How Do We Get Out Of Capitalism?

The way to Acid Communism

I will criticize capitalism here... then ask for a paid subscription. You can read Marx all you want... on your Amazon Kindle. In this way, capitalism is like the Hotel California. You can check out any time you like, but you can never leave. It's like a room full of doors that all lead back to the same place.

Capitalism—more than any ideology—devours its rebellions. Kings would kill you for criticizing them, but capitalism takes nothing personally. It's strictly business. Capitalism will take your rebellion, print it on a t-shirt, and sell it back to you. How do you resist such a thing? It's amorphous, it's relentless, it's everywhere. Resisting capitalism feels like a fish resisting water. And yet some fish did resist water. That's how we're here.

The end of capitalism is both impossible and inevitable. I don't know how it ends, but it will. Every ideology is very serious in the present and looks very silly in the future. We laugh at the divine right of kings, but we have billionaire shop-keepers. Are we any less absurd?

Every empire has no clothes, and while they get away with it for a while, eventually some kid points out that they're butt naked and the whole thing comes down.

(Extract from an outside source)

0.5, 0.179], ["C", 0.6667, 0.8333, 0.179], ["C", 0.5, 1.0, 0.179], ["C", 0.6667, 0.3333, 0.179], ["C", 0.8333, 0.6667, 0.179], ["C", 0.8333, 0.1667, 0.179], ["Si", 1.0, 0.5, 0.2205], ["Si", 0.1667, 0.8333, 0.2205], ["Si", 0.0, 0.0, 0.2205], ["Si", 0.1667, 0.3333, 0.2205], ["Si", 0.3333, 0.6667, 0.2205], ["Si", 0.3333, 0.1667, 0.2205], ["Si", 0.5, 0.5, 0.2205], ["Si", 0.6667, 0.8333, 0.2205], ["Si", 0.5, 1.0, 0.2205], ["Si", 0.6667, 0.3333, 0.2205], ["Si", 0.8333, 0.6667, 0.2205], ["Si", 0.8333, 0.1667, 0.2205], ["C", 0.1667, 0.6667, 0.2343], ["C", 0.3333, 0.0, 0.2343], ["C", 0.1667, 0.1667, 0.2343], ["C", 0.3333, 0.5, 0.2343], ["C", 0.5, 0.8333, 0.2343], ["C", 0.5, 0.3333, 0.2343], ["C", 0.6667, 0.6667, 0.2343], ["C", 0.8333, 0.0, 0.2343], ["C", 0.6667, 0.1667, 0.2343], ["C", 0.8333, 0.5, 0.2343], ["C", 0.0, 0.8333, 0.2343], ["C", 0.0, 0.3333, 0.2343], ["H", 0.1667, 0.6667, 0.2577], ["H", 0.3333, 0.0, 0.2577], ["H", 0.1667, 0.1667, 0.2577], ["H", 0.3333, 0.5, 0.2577], ["H", 0.5, 0.8333, 0.2577], ["H", 0.5, 0.3333, 0.2577], ["H", 0.6667, 0.6667, 0.2577], ["H", 0.8333, 0.0, 0.2577], ["H", 0.6667, 0.1667, 0.2577], ["H", 0.8333, 0.5, 0.2577], ["H", 0.0, 0.8333, 0.2577], ["H", 0.0, 0.3333, 0.2577], ["O", 0.3266, 0.6653, 0.9629], ["O", 0.0408, 0.8559, 0.8068], ["Ho", 0.4401, 0.303, 0.9307], ["Ga", 0.2145, 0.6081, 0.7204], ["O", 0.8566, 0.7416, 0.7488], ["O", 0.1297, 0.6962, 0.9123], ["Ho", 0.0216, 0.685, 0.776], ["Ho", 0.8531, 0.9269, 0.7279], ["Ho", 0.1179, 0.1047, 0.8638], ["Ga", 0.3357, 0.4259, 0.6591], ["Ga", 0.5958, 0.847, 0.8193], ["O", 0.9164, 0.0342, 0.8894], ["Ho", 0.8725, 0.295, 0.7303], ["O", 0.4558, 0.5798, 0.6839], ["O", 0.8769, 0.248, 0.9089], ["O", 0.6616, 0.8095, 0.965], ["O", 0.6534, 0.3249, 0.9628], ["O", 0.4959, 0.4104, 0.8352], ["O", 0.1656, 0.8354, 0.9646], ["O", 0.5702, 0.2426, 0.9033], ["O", 0.7373, 0.8168, 0.8039], ["Ho", 0.6578, 0.5803, 0.8069], ["O", 0.2708, 0.4809, 0.7345], ["O", 0.8777, 0.4874, 0.7486], ["Ga", 0.6111, 0.1786, 0.6635], ["Ga", 0.1927, 0.2847, 0.7221], ["Ga", 0.0327, 0.2274, 0.7934], ["O", 0.1589, 0.3187, 0.9612], ["O", 0.2327, 0.7024, 0.756], ["O", 0.4842, 0.5907, 0.7806], ["O", 0.7517, 0.7893, 0.6873], ["O", 0.3425, 0.1858, 0.6337], ["O", 0.4977, 0.492, 0.9635], ["Ho", 0.9789, 0.3008, 0.6652], ["Ho", 0.001, 0.1481, 0.9321], ["Ga", 0.9025, 0.8564, 0.6607], ["O", 0.9931, 0.182, 0.7134], ["O", 0.3403, 0.6674, 0.6366], ["O", 0.3017, 0.7638, 0.6951], ["Ho", 0.2515, 0.0586, 0.67], ["Ho", 0.3487, 0.4624, 0.8629], ["Ga", 0.932, 0.9417, 0.8016], ["O", 0.4407, 0.6801, 0.8396], ["O", 0.4948, 0.4887, 0.6341], ["O", 0.4744, 0.4729, 0.8997], ["O", 0.3059, 0.6004, 0.8934], ["O", 0.6666, 0.8271, 0.6357], ["O", 0.8428, 0.6861, 0.6365], ["Ho", 0.7568, 0.8178, 0.8792], ["Ho", 0.3582, 0.2707, 0.7965], ["O", 0.2989, 0.2445, 0.7473], ["O", 0.7021, 0.2464, 0.8371], ["Ho", 0.745, 0.3204, 0.7925], ["O", 0.0472, 0.8847, 0.6875], ["O", 0.5731, 0.8318, 0.9007], ["O", 0.8382, 0.1541, 0.964], ["O", 0.0086, 0.0116, 0.6365], ["Ho", 0.6751, 0.1709, 0.9354], ["Ho", 0.6612, 0.5546, 0.6692], ["O", 0.5797, 0.3741, 0.7782], ["Ho", 0.5124, 0.6048, 0.7342], ["O", 0.7419, 0.7126, 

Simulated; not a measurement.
{"formula": "Cu5AuZn4", "space_group": "P4/mmm", "property": "plasma frequency and Fermi velocity", "method": {"name": "r²SCAN", "program": "The DFT code and BoltzTraP2 26.3.1", "known_error": "In our tests on 28 metals, its plasma frequencies missed the measured ones by 13% in the median and were mostly too high, most of all in the magnets Fe and FeSn, at 1.7 and 2.6 times the measured."}, "notes": ["BoltzTraP2 interpolated the bands from 1020 irreducible k-points. The sums over the Fermi surface are at 300 K, without spin–orbit coupling. The plasma frequency is Drude's, unscreened. All electrons are taken to have one mean free path λ, which isn't calculated. Correlations that make electrons heavier are left out."], "values": {"plasma_frequency_eV": 8.38, "rms_fermi_velocity_1e5_m_per_s": 11.8, "resistivity_times_mean_free_path_1e-16_ohm_m2": 8.46, "lowest_plasma_frequency_eV": 7.85, "highest_plasma_frequency_eV": 8.64, "resistivity_times_mean_free_path_along_best_axis_1e-16_ohm_m2": 7.79, "resistivity_times_mean_free_path_along_worst_axis_1e-16_ohm_m2": 10.2}, "structure": {"cell": {"a": 2.964, "c": 14.626}, "sites": [["Cu", "1a", 0, 0, 0], ["Cu", "2g", 0, 0, 0.1945], ["Cu", "2g", 0, 0, 0.3858], ["Au", "1d", 0.5, 0.5, 0.5], ["Zn", "2h", 0.5, 0.5, 0.0971], ["Zn", "2h", 0.5, 0.5, 0.2914]], "relaxed_in": "r²SCAN", "starting_structure": "a calculated one from the Alexandria database"}, "ground_state": {"method": "r²SCAN", "program": "dft", "energy_above_hull_meV_per_atom": 25, "magnetic_order": "none"}, "notes_on_the_results": {"notes": ["The plasma frequency is 8.64 eV in the ab plane and 7.85 along c, with a root mean square of 8.38. On their own k-mesh, these sums have 0.25 states per eV and atom at the Fermi level.", "The resistivity times λ is 7.79 × 10⁻¹⁶ Ω m² in the ab plane and 10.2 along c, with a harmonic mean of 8.46."]}, "run_times": {"this_property": ["r²SCAN single point with band energies (10 atoms, 507 k-points, bands at 77 k-points): 10 s on 4 vCPUs (AMD EPYC).", "r²SCAN single point with band energies, 6 runs (10 atoms, 507 k-points): from 9 s (bands at 162 k-points) to 25 s (bands at 1,020 k-points) on 16 vCPUs (AMD EPYC), summing to 1.7 min.", "BoltzTraP2, band interpolation and Boltzmann transport, 4 runs (10 atoms, 8 bands): from 16 s (162 irreducible k-points) to 23 s (1,020 irreducible k-points) on 4 vCPUs (AMD EPYC), summing to 73 s.", "Together these used 33 vCPU-minutes."]}}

I don't know how, I don't know when, but the first step is having the audacity to giggle, to point, and to say 'the emperor has no clothes!'

Capitalism Will End

If anything in this life is certain, if history has taught us anything, it's that every ideology ends. Most of us don't believe in kings and queens anymore, a thought that was once unthinkable (and which still baffles people in Britain). At every point the dominant ideology says that it's not an ideology at all, which is sorta true. The divine right of kings was pretty fucking real while it lasted. Their executioner would draw out your entrails and fucking show you. Social reality is reality, until we imagine something else.

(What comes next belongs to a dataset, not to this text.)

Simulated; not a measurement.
{"formula": "Nd2(C3H2O6)3·6H2O", "space_group": "R32", "property": "lattice thermal conductivity", "of": {"temperature_K": 600}, "method": {"name": "the phonons' Boltzmann equation with three-phonon, four-phonon and isotope scattering, and wave-like tunnelling between branches, on forces from r²SCAN+rVV10", "program": "Our DFT code, phono3py 4.13 and FourPhonon 1.3, with our own scripts for the force constants", "known_error": "In our tests near 300 K, some in PBEsol, crystals that were too anharmonic for this method or had imaginary modes came out at 0.3 to 4 times the measured value."}, "notes": ["An element's sites are numbered in the order in which the structure lists them.", "Wavevectors q are in the reciprocal axes of the conventional cell.", "Our tests of these vibrations against measurement had no crystal with a partly filled 4f shell in the core.", "The remaining notes are on the crystal's structure and ground state.", "Nd is calculated as trivalent, with its 4f electrons held in the core, so their moment and levels are left out. Its PAW file is pslibrary's, regenerated with an added f projector that was set by agreement with VASP.", "The gap in r²SCAN+rVV10 is usually too narrow, but the 4f levels that are left out, above all Pr's and Tb's, can really lie inside a wide gap, and make the real one narrower still."], "caution": "Some of these results are doubtful; see the notes after them.", "structure": {"cell": {"a": 9.672, "c": 20.684}, "sites": [["Nd", "6c", 0, 0, 0.2307], ["H", "18f", 0.0261, 0.8333, 0.6457], ["H", "18f", 0.089, 0.8424, 0.873], ["H", "18f", 0.0706, 0.5682, 0.7875], ["C", "9d", 0.4637, 0, 0], ["C", "18f", 0.0215, 0.3095, 0.3929], ["O", "18f", 0.0112, 0.8289, 0.1477], ["O", "18f", 0.0362, 0.2727, 0.7608], ["O", "18f", 0.0578, 0.4912, 0.2661], ["O", "18f", 0.0561, 0.8566, 0.3191]], "relaxed_in": "r²SCAN+rVV10", "starting_structure": "a measured one from the Crystallography Open Database"}, "values": {"conductivity_W_per_m_K": null}, "ground_state": {"method": "r²SCAN+rVV10", "program": "our DFT code", "energy_above_hull_meV_per_atom": 69, "magnetic_order_without_4f_moments": "none"}, "notes_on_the_results": {"notes": ["The conductivity isn't settled, since at 600 K the calculated widths of its phonons are on average 67.1% of their frequencies, counting none as over 100%, and we trust this perturbation theory only up to 8%. Without four-phonon scattering, whose calculated rates are unsure once they are so high, the mean width would be 9.0%. The fitted force constants give no imaginary phonon.", "Much of the heat would pass by tunnelling between modes, which this method overestimates in a crystal of weakly bound layers, chains or molecules. The solution itself came to 1.56 W/(m K), as a mean over directions. That and the figures below may be far off, and count as no values. In our tests, crystals that were too anharmonic mostly came out at 0.4 to 0.9 times their measured conductivities, but CuI at 4 times. The force constants were fitted to the forces in 48 randomly displaced supercells, with Born charges found by perturbation theory in our DFT code with r²SCAN.", "By direction, the solution came to 1.74 W/(m K) in the plane of a and b, and 1.20 along c. The lowest isn't settled, since much of it is tunnelling between modes, which this method overestimates across weakly bound layers or chains.", "The heat capacity is 2.74 MJ/(m³ K). In displacements as large as classical thermal motion's, the cubic forces are 20% of the harmonic ones. The strongest bonds set that figure, which says little of a loosely held atom. Over all the modes, most of which carry little heat, the phonons' widths are on average 67.1% of their frequencies, and would be 9.0% without four-phonon scattering. Four-phonon collisions make 72% of the scattering of those that carry the heat.", "Half of the heat is carried by phonons below 43 cm⁻¹, and nine tenths below 888, in a spectrum that reaches 3605 and whose widest gap runs from 1696 to 2927. Half is carried by free paths of over 0.22 nm, in modes that hold 0.53% of the heat capacity. Half is carried by phonons that are faster than 2.3 km/s, and half by those that live longer than 0.15 ps. These medians follow whichever modes still carry the heat, so more scattering can raise them.", "By frequency, in steps of 200 cm⁻¹ from zero, the shares of the heat are 70, 18, 2, 0, 1 and 7%, with 3% above 1200. By branch, counted from the lowest at each wavevector, the first 6 carry 11, 43, 1, 1, 1 and 1%, and the other 153 together 43%.", "These are the 8 modes with the largest shares of the heat on this mesh of 225 wavevectors, each with its number of equivalent wavevectors, its frequency, speed and lifetime, and their joint share: branch 2 at q = (0, 0, 1/3), ×2, 18 cm⁻¹, 3.2 km/s, 4.1 ps, 18.2%; branch 2 at q = (0, 1/5, 1/3), ×6, 21 cm⁻¹, 2.3 km/s, 1.0 ps, 8.7%; branch 2 at q = (0, 1/5, 1), ×6, 43 cm⁻¹, 2.8 km/s, 0.42 ps, 3.7%; branch 2 at q = (0, 0, 2/3), ×2, 34 cm⁻¹, 2.9 km/s, 0.86 ps, 3.0%; branch 1 at q = (0, 0, 1/3), ×2, 18 cm⁻¹, 3.3 km/s, 0.56 ps, 2.7%; branch 2 at q = (1/5, 0, 1/3), ×6, 31 cm⁻¹, 3.1 km/s, 0.15 ps, 2.4%; branch 1 at q = (1/5, 1/5, 1/3), ×12, 32 cm⁻¹, 2.3 km/s, 0.14 ps, 1.9%; branch 1 at q = (0, 1/5, 2/3), ×6, 28 cm⁻¹, 2.5 km/s, 0.23 ps, 1.8%. The modes nearest Γ also stand for the longer waves that the mesh misses, so their shares, and those of the lowest frequencies, depend on the mesh. The four-phonon rates are sampled at random, so the lifetime and share of a mode that is scattered mostly that way can be far off.", "It would be 13% higher without four-phonon scattering, the same with one isotope of each element, and the same by relaxation times, which treat every collision as resisting the flow. Tunnelling between modes gives 99% of it, or 1.5 W/(m K), which is left out of the shares of the heat above. In grains of 100 nm, whose walls scatter every phonon, it is 1.56 W/(m K), or 100% as much. That includes 1.5 W/(m K) of tunnelling, which was calculated again with the walls' scattering added to the modes' widths. Of the heat in those grains, tunnelling aside, half is carried below 43 cm⁻¹ and nine tenths below 907, and the lowest three branches carry 54%. Tunnelling isn't calculated again for the mean values without four-phonon scattering and with one isotope of each element, but is held at 1.5 W/(m K).", "By the fitted force constants, the lowest optical mode at Γ is 51 cm⁻¹, with 91% of its kinetic energy on O (50% on O1 and 35% on O3); and the lowest mode of the waves that double the cell, at q = (0, 1/2, 1), is 36 cm⁻¹, moving the atoms mostly perpendicular to c, with 62% of its kinetic energy on O (37% on O1) and 29% on Nd. Under 40 cm⁻¹ the fit can be off by tens of cm⁻¹, and can hide a weak instability. A mode can be low because its atoms are heavy, so these shares needn't show which atom is held most loosely.", "At 600 K its phonons are strongly damped. Heat then also shifts their frequencies, which is left out, and can change the value by a third or more. The widths and the four-phonon share may be too high, and the conductivity too low, since the crystal has stiff bonds, with phonons up to 3605 cm⁻¹, and where such bonds swing, as in a molecular ion, this method can overstate four-phonon scattering. The 4f levels of Nd, which scatter phonons and hold heat in a real crystal, are left out. Hydrogen's zero-point motion is large, and its effect on the force constants is left out. In our test, r²SCAN gave LiH 1.5 times its measured conductivity, and NaH 3 times a pressed pellet's.", "A separate calculation of its harmonic spectrum, by frozen waves, found no imaginary mode at its own wavevectors."]}, "run_times": {"this_property": ["Drawing of randomly displaced supercells: 12 s on 4 vCPUs (AMD EPYC).", "Our DFT code, r²SCAN+rVV10 single point, 52 runs: from 9 s (159 atoms, 2 k-points) to 91 s (265 atoms, 4 k-points) on 16 vCPUs, summing to 24 min.", "Our DFT code, r²SCAN DFPT permittivity and Born charges with their ground state (53 atoms, 3×3×3 k-mesh): 3.5 min on 16 vCPUs (AMD EPYC).", "phono3py and FourPhonon, phonon Boltzmann transport with three-phonon scattering and randomly sampled four-phonon processes, after a fit of force constants to given forces (53 atoms, 225 three-phonon q-points): 28 min on 16 vCPUs (AMD EPYC).", "Together these used 15 vCPU-hours."]}}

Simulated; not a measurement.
{"formula": "BeSe", "space_group": "P6_3mc", "property": "point defect", "of": {"defect": "Mg on Be's site"}, "method": {"name": "r²SCAN supercell at one k-point, searched from several starting structures in PBEsol, corrected for its size, and set against HSE06's band edges", "program": "VASP 6.6.1, with our DFT code for the band edges and the permittivity, and pydefect 0.10.1 for the correction"}, "notes": ["Charges from +2 to −2 were calculated, in a supercell of 56 atoms whose images lie 9.6 Å apart. There, at one mean-value k-point, away from Γ, VASP relaxed 15 defect structures with PBEsol, and then, with r²SCAN, the best at each charge that the defect held. A relaxation stops, often at its first step in the second functional, once it is predicted to gain under 4 meV more in the first or 8 meV in the second, and that gain is counted. One that runs out of steps may have up to 50 meV left. The size correction (after Kumagai and Oba) uses a static permittivity of 7.3 to 7.7 by axis.", "An electron that might trap itself beside it wasn't sought. Only the nearest neighbours are listed, so longer bonds may be left out. HSE06 often makes so wide a gap too narrow, by a few tenths of an eV or, in the widest, by over 2 eV, so levels may lie further from one edge or both than is given, and one just inside the true gap may be missed. The edges' error also passes into the formation energies of charged states, and of those with a shallow or localised carrier.", "The remaining notes are on the crystal's structure and ground state.", "The gap in r²SCAN is typically 20 to 30% too narrow, by our tests."], "values": {"host_band_gap_eV": 4.12, "stable_charges": [0], "transition_levels": [], "formation_energy_with_fermi_level_at_valence_band_top_eV": {"0": 0.67}, "formation_energy_with_fermi_level_in_mid_gap_eV": 0.67, "growth_for_these_energies": {"favours_the_defect": "most", "chemical_potentials_from_elements_at_0_K_eV": {"Mg": -1.08, "Be": 0.0}, "in_equilibrium_with": ["solid MgSe from the Materials Project"]}}, "structure": {"cell": {"a": 3.64, "c": 6.004}, "sites": [["Be", "2b", "1/3", "2/3", 0], ["Se", "2b", "1/3", "2/3", 0.3738]], "relaxed_in": "r²SCAN", "starting_structure": "a calculated one from the Alexandria database"}, "ground_state": {"method": "r²SCAN", "program": "our DFT code", "energy_above_hull_meV_per_atom": 7, "magnetic_order": "none"}, "notes_on_the_results": {"notes": ["Aligned by the mean electrostatic potential, HSE06's valence-band top lies 0.32 eV below r²SCAN's, and its conduction-band bottom 0.09 eV above r²SCAN's, whose gap is 3.71 eV with the supercell's settings. Unless it is said below, a deep level stays put while those edges move, so its depth changes by that edge's shift.", "The defect is neutral at every Fermi level, with no level in the gap.", "At a charge of 0, it has 4 Se at 2.45 Å, where Be had 4 Se at 2.24 Å.", "The remaining notes are on the crystal's structure and ground state.", "The crystal lies 7 meV per atom above another structure of this formula, one from the Materials Project in space group F-43m."], "on_the_method": {"known_error": "This sort of defect wasn't checked systematically, but donors' levels deeper than 0.1 eV were 0.4 eV from measured ones on average, and anion vacancies' 0.6 eV; formation energies were 0.5 eV off for Schottky and Frenkel pairs, nearly all in halides, and a like calculation of neutral oxygen vacancies was 0.8 eV off."}}, "run_times": {"this_property": ["Our DFT code, r²SCAN single point (4 atoms, 196 k-points): 4 s on 4 vCPUs (Intel Xeon).", "Our DFT code, HSE06 single point with band energies (4 atoms, 75 k-points, bands at 4 k-points): 7 s on 16 vCPUs (AMD EPYC).", "Our DFT code, r²SCAN single point with band energies (4 atoms, 320 k-points, bands at 4 k-points): 4 s on 4 vCPUs (Intel Xeon).", "Our DFT code, r²SCAN DFPT Γ-point phonons, permittivity and Born charges with their ground state (4 atoms, 196 k-points, further k-points of its own for the field's response): 19 s on 4 vCPUs (AMD EPYC).", "pydefect, finite-size charge corrections, 12 runs: 2 to 3 s each on 4 vCPUs (Intel Xeon), summing to 26 s.", "Its runs, timed or not, include those on the perfect crystal, and any on an element, but not those behind its hull of competing phases."]}}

The Amputation Of Imagination

Mark Fisher calls the ideology we live in today Capitalist Realism.

With Priti Patel going on immigration raids, Children of Men is rapidly becoming a documentary. Mark Fisher, Capitalist Realism (Buy / Library)

Fisher has a whole book about it, but you can also understand the amputation of imagination from this comic:

by Matt Bors, subscribe to The Nib, it's lit

The standard reaction to any re-imagination of capitalism is basically 'shut the fuck up' because we're in capitalism and it's too hard to change. Hence you get otherwise intelligent economists like Branko Milanovic (who see the problem) saying that we simply cannot change this ideology because it is reality.

Capitalist societies, after several centuries of exposure to market ideology and way of life, are structured in such a way that populations have fully accepted, and reaffirm in their daily lives, the objectives that make capitalism thrive...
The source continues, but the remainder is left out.